The jihadi organizations' new recruiting tactic is a marked change from their previous strategy of using training videos and high-profile acts to draw new volunteers.
One jihadi organization that stands out from the pack is the Al-Nusra Front, an Al-Qaeda associated group started in January 2012, which has been designated as a terrorist organization by the UN, US, UK, and Australia.
In April 2013, Al-Nusra began closely cooperating with the Islamic State of Iraq and the Levant. The latter is led by Abu Bakr al-Baghdadi who took the mantle of leadership after the previous head of the organization was killed in an American airstrike. Most of his fighters are foreigners who came to Syria to fulfill the practice of Jihad and take part in transforming the secular state into an Islamic stronghold.

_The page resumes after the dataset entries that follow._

DFT results

| compound | space group | system | functional | remark | E_surf [J/m^2] |
|---|---|---|---|---|---|
| WCs2Br6 | Fm-3m | (111)-oriented surface, 12.2 Å film | r2SCAN+rVV10 | doubtful: it includes the strain energy of another functional's geometry | 0.17 |
| InNb8 | I4/mmm | (100)-oriented surface, 4.9 Å film | PET-OMAD-S (machine-learned potential) | - | 2.64 |
| AlAg2Y3 | P-3m1 | (10-10)-oriented surface, 4.4 Å film | DFT (PBEsol) | - | 1.22 |
| Ag5La4Sr | P4/mmm | (110)-oriented surface, 8.0 Å film | DFT (PBEsol) | doubtful: the cells may differ in a second way, such as a distortion that only some of them made, so their differences needn't come from the stated change | 0.83 |
| NiSrSi2 | R3m | (11-20)-oriented surface, 7.8 Å film | HSE03 | doubtful: it includes the strain energy of another functional's geometry | 0.90 |
| TiBaO3 | C2/c | (001)-oriented surface, 11.9 Å film | hybrid DFT (HSE06) | - | 0.58 |
| GaNiPdBa | R3m | (11-20)-oriented surface, 6.4 Å film | DFT (r2SCAN) | - | 0.93 |
| Mg4Zr5 | I4/mmm | (100) surface, 4.7 Å film | DFT-LDA | doubtful: it includes the strain energy of another functional's geometry | 1.63 |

DFT results

LDA gives Ge3Sb2Se2Te4 in R3m (remark: doubtful: it includes the strain energy of another functional's geometry) a ΔHf of -0.12 eV atom⁻¹.
HSE06@PBE predicts that orthorhombic beryllium silicon nitride in Pna21 (uniaxially strained by -2.4% along [010]) has a calculated direct band gap of 6.625 eV.
PBEsol gives La4OsRhFe2Si8 in Cm (+1% biaxial strain in the (001) plane) a calculated band gap of 0.00 eV.
PBEsol predicts that zinc-blende iridium mononitride has a D(E) averaged from about 0.2 eV below to about 0.2 eV above EF of 0.597 states/eV per atom and a ⟨vF⟩ of 5.745 10⁵ m/s.
HSE06 predicts that Mg2Sc2Pt3 in R-3m has a calculated band gap of 0.00 eV.
HSE12s predicts that tetragonal O5Ti4 in I4/m ((001) plane strained biaxially by -1%) has a D(E) averaged from about 0.2 eV below to about 0.2 eV above EF of 0.201 states/eV per atom, a total energy per atom referenced to zero strain of 3.358 meV atom⁻¹ and an average in-plane stress (tensile positive) of -5.567 GPa.
r2SCANh gives Sr2TiPtO6 in I4/m a calculated band gap of 2.13 eV.
LDA gives SrCrO4 in Pnma (remark: doubtful: it includes the strain energy of another functional's geometry) a ΔHf of -2.75 eV atom⁻¹. When SrCrO4 (monoclinic, P21/c) is measured, the formation enthalpy is -1435 kJ/mol.
PBEsol gives tetragonal Ge4MoTaTi4Zr2 in I4mm a bulk elastic modulus of 159 GPa.
PBEsol gives rhombohedral ordered CsSn0.5Ge0.5I3 in R3m (uniaxial ε_[11-20] = +2%, ε⊥ = 0) a total energy per atom referenced to zero strain of 1.496 meV atom⁻¹ and a uniaxial stress (tension positive) of 0.554 GPa.
BEEF-vdW predicts that tetragonal Al2CrGe in I4/mmm (5 GPa) has a calculated band gap of 0.00 eV.
LDA gives tetragonal Pd6TaZn in P4/mmm a D(E) averaged from about 0.2 eV below to about 0.2 eV above EF of 0.432 states/eV per atom.
PBEsol+DMFT predicts that rhombohedral Co3Ni4 in R3 has a calculated band gap of 0.00 eV.
PBEsol gives Sc3AsS3 in P21/m a ρ of 3.667 g/cm³, an average nearest-neighbor distance ⟨dNN⟩ of 2.527 Å, a lattice parameter along the a axis of 7.164 Å, a b-axis lattice constant of 3.770 Å, a unit-cell parameter c of 10.41 Å and an interaxial angle β in the conventional cell of 99.88 °.
vdW-DF2 gives monoclinic SeSn3Te2 in C2/c (remark: doubtful: so small a gap may close between the k-points) a calculated band gap of 0.04 eV.
PBEsol predicts that hexagonal NaScSe2 in P63/mmc has a ρ of 4.124 g/cm³, an average nearest-neighbor distance ⟨dNN⟩ of 2.773 Å, a lattice parameter along the a axis of 3.877 Å, a unit-cell parameter c of 13.97 Å and a mean bond length between the Se site and its 6 nearest neighbours of 2.845 Å.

{"formula": "UPt6Ga", "sg": "P4/mmm", "xc": "DFT-r2SCAN", "density [g/cm³]": 18.67, "energy above competing phases [meV/atom]": 44, "cohesive energy [eV/atom]": 5.93, "states at Fermi level [per eV per atom]": 0.53}
{"formula": "AgAlGe2Se4", "sg": "P21/c", "xc": "r2SCAN+rVV10", "density [g/cm³]": 5.10, "energy above competing phases [meV/atom]": 71, "cohesive energy [eV/atom]": 3.64}
{"formula": "SrWO4", "sg": "P21/c", "xc": "DFT-r2SCAN", "density [g/cm³]": 5.92, "energy above competing phases [meV/atom]": 65, "cohesive energy [eV/atom]": 6.35, "experiment": "SrWO4 (tetragonal, I41/a): density = 6.372 g/cm³ (X-ray)"}
{"formula": "CsAgZrS3", "sg": "P21/m", "xc": "r2SCAN+rVV10", "density [g/cm³]": 4.62, "energy above competing phases [meV/atom]": -37, "cohesive energy [eV/atom]": 4.61}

According to rVV10, Mo3 Se1 Te7 W1 (P3m1, #156) (+1.5% biaxial strain in the (0001) plane, other dimensions held) has a hole mass (harmonic mean over directions) of 1.093 m_e, an energy relative to the unstrained cell of 5.342 meV/atom and a mean in-plane stress, positive in tension of 2.138 GPa.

Simulation summary

| Compound | Symmetry | Case | measured | Theory | Remark | Result |
|---|---|---|---|---|---|---|
| theta-Al$_2$O$_3$ | C2/m | -0.5% uniaxial strain along [010] | - | rigid-ion Morse (force field) | - | softest optical mode frequency at q = 0 (negative if unstable) 180.5 1/cm |
| WSSe | P-6m2 | -3% biaxial strain in the (0001) plane | - | SCAN | - | hole effective mass (harmonic mean over directions) 0.631 mₑ |
| ScBi$_2$FeO$_6$ | R3 | +2% biaxial strain in the (0001) plane | - | mBJ | - | max. atomic spin moment m$_s$ 4.116 μB |
| LaPt$_2$B | P6$_2$22 | +4.5% biaxial strain in the (0001) plane, other dimensions held | - | PET-OMAD-S (machine-learned potential) | - | energy relative to the unstrained structure 62.13 meV/atom; average in-plane normal stress (+ tensile, − compressive) 11.18 GPa |
| w-BN | - | +2% biaxial strain in the (10-10) plane | - | PET-OMat-S (machine-learned potential) | - | softest optical mode frequency at q = 0 (negative if unstable) 452.5 1/cm |
| hexagonal close-packed La | - | started as hcp | La (dhcp, P63/mmc): bulk modulus = 27.9 GPa (300 K) | WC | - | incompressibility 27 GPa |
| Pb$_8$SSe$_7$ | Amm2 | -1% uniaxial strain along [100] | - | rev-vdW-DF2 | - | stress along the uniaxial loading direction (positive for tension) -1.368 GPa |
| Pb$_2$Zn$_2$S$_3$Se | P3m1 | - | - | PBEsol | - | electron band mass 0.63 mₑ |
| HfZrSe$_2$Te$_2$ | P-3m1 | -1.5% biaxial strain in the (0001) plane | - | rev-vdW-DF2 | - | density of states N(E) averaged over approximately E$_F$ ± 0.2 eV 0.279 states/eV per atom; energy relative to the unstrained structure 4.621 meV/atom; average in-plane normal stress (+ tensile, − compressive) -1.753 GPa |
| alpha-CsPbI$_3$ | Pm-3m | - | a = 6.289 Å (cubic perovskite) | r2SCAN | - | lattice parameter along the a axis 6.348 angstrom; crystal density 4.679 g/cm³; avg. NN distance r$_{NN}$ 3.437 angstrom |
| RuGe | Pm-3m | - | - | CHGNet 0.3.0 (machine-learned potential) | - | elastic tensor component C$_{11}$ 284.6 GPa; elastic tensor component C$_{12}$ 238.2 GPa; elastic tensor component C$_{44}$ -2.29 GPa |
| ScAlO$_3$ | R3 | - | ScAlO3 (perovskite, Pnma): density = 4.28 g/cm³ | PBEsol | - | lattice parameter along the a axis 5.152 angstrom; c-axis length 13.50 angstrom; crystal density 3.852 g/cm³; avg. NN distance r$_{NN}$ 1.936 angstrom |
| CdZnSnGeO6 | R3 | - | - | PBEsol | - | hole effective mass (harmonic mean over directions) 2.433 mₑ |
| KGaGeO$_4$ | P6$_3$ | - | - | MACE-MPA-0+D3(BJ) (machine-learned potential) | without LO-TO splitting | highest-frequency Γ mode without LO–TO splitting 918 1/cm |
| Ga$_2$NP | P3m1 | - | - | PBEsol | - | atomic volume 15.4 Å3/atom |
| MoCo$_2$ | Fd-3m | - | - | PET-OMat-S (machine-learned potential) | - | polycrystalline longitudinal sound velocity 6.086 km/s; transverse sound velocity v$_t$ of the polycrystalline aggregate 3.557 km/s; Debye temperature Θ$_D$ from the average sound velocity 513.3 K |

Hamoud al-Ziadi, an expert on jihadi organizations, said that the Islamic State of Iraq and the Levant negatively affects the Syrian civil war and is considered the most extreme of the organizations involved in the fighting against Assad. "We are talking about a delegation of al-Qaeda, but it is the most vicious face al-Qaeda has," explained al-Ziadi, and noted that, "This organization is causing a rift in the Syrian opposition when it forces Islamic law on the people and places its controls. The organization recruits many young men from the Gulf countries and Arab states that it can later export… a significant danger for the region as a whole."
From Gaza to Syria: Allah's Jihad
Even Gaza has become fertile land for international jihadi organizations to recruit future rebels for Syria. Muhammad al-Zahanin, a 23-year-old from Gaza, arrived in Saudi Arabia to fulfill the hajj, the pilgrimage to Mecca which is one of the five pillars of Islam. Three months later his family was informed that he was killed in a suicide bombing in Syria, apparently in the service of the Islamic State of Iraq and the Levant.
Muhammad's mother told Ynet, "My son left on June 13 without informing us, but called the next day to say he was in Saudi Arabia performing the hajj, and that he would return in 20 days."
According to her, "After that we lost contact with him for a long time. Then Muhammad called on September 2 and said he was in Syria, performing the commandment of jihad for Allah. On the September 16 he spoke to all of us on the phone, and the next day his friend called to let us know he was killed."
The Salafi organizations in Gaza published a video clip of Muhammad and another agent that was also killed in Syria. Al-Zahanin appears in the video with a beard, dressed in traditional garb, reading his purported will. "I ask of my god the highest level of martyrdom."
Al-Zahanin was not the only Gazan recruited into the ranks of global jihadi organizations to fight in Syria. Abdullah al-Maqdisi, a senior member in Gaza's Salafi organizations, estimated that the number of fighters that left the Strip to fight in Syria stands at 27,000. "A portion of the fighters returned, a portion were killed, and another portion was injured and is still receiving treatment in the country, or they may have moved to another country," said al-Maqdisi.
Leaving the Strip for Syria
What causes young Gazans to leave the Strip for Syria? According to a senior Salafist, "There is a situation of confusion in the Gaza Strip between the ceasefire, the freeze in acts of resistance, and the pursuit of anyone who tried to commit jihadi acts, followed by accusations of treason and attempting to sabotage the lull in hostilities. This matter has caused much frustration among out brothers, and has inspired them to seek other alternatives, like the fighting in Syria."
Al-Maqdisi added that, "Among those people you have ones like Muhammad al-Zahanin, who was wanted by Hamas' security services because he repeatedly launched rockets towards the Zionist entity." Al-Zahanin's mother confirmed that, "Her son was arrested more than three times and was called up for investigation on a monthly basis."